Snow White & the 7 Types of Stories You Need to Know


Fairytales. Otherwise known as Storytelling 101. You can easily break each and every one down into the anatomy of a story. You have your characters, plot, conflict, climax and resolution. 

But breaking something down is easy.

Building it on the other hand...  

Unless you have the right tools — a manual, guide, toolbox, even a foundation. 

Here’s one of my favorite fairy tales...

Once upon a time, there was a curious marketer who serendipitously met a 5-time Emmy award-winning filmmaker and teacher. They geeked out on psychology and storytelling and the chaos of SXSW. This meeting blossomed into a mutually beneficial opportunity. The marketer wanted to take one of the filmmaker’s courses. The filmmaker sought feedback on a beta course he and his team were developing. And the happily ever after is what you’re reading now.

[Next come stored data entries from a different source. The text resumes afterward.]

[DFT (PBEsol)] CuCo in P-3m1: a = 2.477 Å, unit-cell edge length c = 12.24 Å, theoretical density = 9.379 g cm⁻³, mean nearest-neighbour distance = 2.450 Å, smallest first-neighbour distance of cobalt = 2.423 Å, longest Co–X distance (X = first-shell neighbor) = 2.522 Å
[DFT (PBEsol)] Co₂MnCrZr₂ in Cmcm (remark: doubtful): a = 5.005 Å, lattice constant b = 8.484 Å, unit-cell edge length c = 7.784 Å, theoretical density = 8.184 g cm⁻³, mean nearest-neighbour distance = 2.539 Å, smallest first-neighbour distance of chromium = 2.380 Å
[DFT (PBEsol)] CoGaGe in P4/nmm: a = 3.920 Å, unit-cell edge length c = 5.455 Å, theoretical density = 7.975 g cm⁻³, mean nearest-neighbour distance = 2.449 Å, smallest first-neighbour distance of germanium = 2.434 Å, longest Ge–X distance (X = first-shell neighbor) = 2.978 Å
[r2SCAN meta-GGA] Ti₃Se₅ in C2/c, +2.4% uniaxial strain along [010]: a = 12.17 Å, lattice constant b = 6.386 Å, unit-cell edge length c = 9.386 Å, theoretical density = 5.281 g cm⁻³, mean nearest-neighbour distance = 2.529 Å, smallest first-neighbour distance of selenium = 2.509 Å
[r²SCAN+D3(BJ)] C₁₄H₈N₂ in P2₁, at 1.5 GPa: a = 3.579 Å, mean nearest-neighbour distance = 1.145 Å, smallest first-neighbour distance of hydrogen = 1.076 Å, longest H–X distance (X = first-shell neighbor) = 1.081 Å [measured: C14H8N2 (P21): a = 3.78, b = 11.368, c = 12.089 Å (single crystal, 173 K, single-crystal diffraction, on the paper's own axes)]
[r2SCAN meta-GGA] TiKCs₂F₆ in Fm-3m, -2.25% biaxial strain in the (111) plane: a = 9.041 Å, theoretical density = 4.202 g cm⁻³, mean nearest-neighbour distance = 2.271 Å, smallest first-neighbour distance of titanium = 1.979 Å, longest Ti–X distance (X = first-shell neighbor) = 1.979 Å, strain along the (111) plane normal = 2.647 % [measured: unstrained TiKCs2F6 (Fm-3m): a = 9.115 Å (diffraction)]
[HSE06+D3] C₂H₆N₁₀S₂ in P-1: a = 5.441 Å, lattice constant b = 5.824 Å, unit-cell edge length c = 7.137 Å, theoretical density = 1.819 g cm⁻³, mean nearest-neighbour distance = 1.249 Å, smallest first-neighbour distance of carbon = 1.327 Å
[HSE06 hybrid DFT] BiHgBaNa in F-43m, +0.5% biaxial strain in the (111) plane: a = 8.168 Å, theoretical density = 6.948 g cm⁻³, mean nearest-neighbour distance = 3.503 Å, smallest first-neighbour distance of barium = 3.530 Å, longest Ba–X distance (X = first-shell neighbor) = 3.539 Å, strain along the (111) plane normal = -0.479 %
[DFT (PBEsol)] gadolinium oxychloride in P4/nmm, +3% uniaxial strain along [001]: a = 3.872 Å, unit-cell edge length c = 6.841 Å, theoretical density = 6.758 g cm⁻³, mean nearest-neighbour distance = 2.525 Å, smallest first-neighbour distance of chlorine = 3.053 Å, longest Cl–X distance (X = first-shell neighbor) = 3.872 Å [measured: unstrained GdOCl (P4/nmm): a = 3.95, c = 6.672 Å (powder X-ray diffraction)]
[HSE06 hybrid DFT] ordered Hg₀.₆Zn₀.₄S in I-4m2, -0.5% uniaxial strain along [001]: a = 4.031 Å, unit-cell edge length c = 28.82 Å, theoretical density = 6.333 g cm⁻³, mean nearest-neighbour distance = 2.445 Å, smallest first-neighbour distance of sulfur = 2.375 Å, longest S–X distance (X = first-shell neighbor) = 2.552 Å
[r2SCAN meta-GGA] CrLi₂NaO₄ in I-42m, at 2.5 GPa: a = 4.980 Å, unit-cell edge length c = 6.867 Å, theoretical density = 2.980 g cm⁻³, mean nearest-neighbour distance = 1.847 Å, smallest first-neighbour distance of lithium = 1.942 Å, longest Li–X distance (X = first-shell neighbor) = 1.942 Å
[r2SCAN meta-GGA] inverse perovskite InSc₃N, +1.2% biaxial strain in the (111) plane: a = 4.491 Å, theoretical density = 4.834 g cm⁻³, mean nearest-neighbour distance = 2.428 Å, smallest first-neighbour distance of scandium = 2.246 Å, longest Sc–X distance (X = first-shell neighbor) = 2.246 Å, strain along the (111) plane normal = -0.519 % [measured: unstrained InSc3N (Pm-3m): a = 4.45 Å (powder)]
[r2SCAN meta-GGA] ordered In₀.₅Al₀.₅Te in R-3m: a = 4.141 Å, theoretical density = 5.730 g cm⁻³, mean nearest-neighbour distance = 2.968 Å
[r2SCAN meta-GGA] Mg₂Ca₆CN in P4/mmm: a = 5.091 Å, unit-cell edge length c = 10.13 Å, theoretical density = 1.992 g cm⁻³, mean nearest-neighbour distance = 2.730 Å, smallest first-neighbour distance of magnesium = 3.582 Å, longest Mg–X distance (X = first-shell neighbor) = 3.601 Å
[DFT (PBEsol)] sodium aurate in Cmcm: a = 3.583 Å, lattice constant b = 11.27 Å, unit-cell edge length c = 5.931 Å, theoretical density = 6.986 g cm⁻³, mean nearest-neighbour distance = 2.114 Å
[r2SCAN meta-GGA] Ti2Co3NiSiGe3 in P1, -2% uniaxial strain along [100]: a = 5.076 Å, lattice constant b = 5.192 Å, unit-cell edge length c = 5.646 Å, theoretical density = 7.211 g cm⁻³, mean nearest-neighbour distance = 2.333 Å, smallest first-neighbour distance of titanium = 2.753 Å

While there are no evil queens or huntsmen in this tale, Patrick Moreau and his team at Muse Storytelling are magical in their own right for streamlining and sharing a scientific approach to storytelling. Their methodology, a patent-pending framework called Muse Process, allows you to create your own fairy tales and mesmerizing narratives that even your clients will want to read to their kids at night.

Well, maybe not those kind of fairytales and stories, but remarkable ones nonetheless that will leave a lasting impression.

As I made my way through the course, I laughed, cried and eagerly headed down the rabbit hole for more. It made me not only think differently about storytelling, but also about my story, and how I want it to be told — from my about page to the spoken word pieces I write and perform.

I started to wonder about the stories I love the most and why they resonate with me so deeply — from Rudy Francisco’s ‘Complainers’ and Shonda Rhimes’ ”Year of Yes” to Brene Brown’s ‘The power of vulnerability’ TED talk.

These were not just teaching stories, impact stories and values stories — but stories told well, which made all the difference. 

So how can we — aspiring and practicing storytellers — tell our stories well? How can we stir feelings, evoke emotion and inspire our audience to act?

It all goes back to basics.


“Story is simply a retelling of events, real or imagined, often from a single perspective.”

It’s an experience — for both the character and audience. 

From utilizing psychological studies to employing anthropologists, the Muse team quite literally has it down to a science. And just in case you’re not an aspiring or practicing storyteller and wondering what the big buzz is around story, consider this — 

“Story allows us take our audience on a journey— one that swallows them up, sends them spinning, and leaves them altogether changed.”

But like, actually.

We’re psychologically transported through the narrative and at times, persuaded to change our beliefs.


Story influences our emotions, which are at the root of all decision-making. Thus, story — if told right — can lead to action. And the resulting action depends upon the story you tell.

In the course, Muse outlines “The 7 Types of Stories You Need to Know.”

  1. The Origin Story

  2. A Values Story

  3. The Why Story

  4. A Vision Story

  5. A Teaching Story 

  6. An Impact Story

  7. An Objections Story

Whether you’re looking to hook an investor, inspire your employees, teach an important principle, communicate the essence of your brand, or survive your evil step mothers assassination attempts, there’s a story for every objective and goal. 

The course provides the tools necessary to bring that story to life, and give you, your client and your audience the best shot at happily ever after.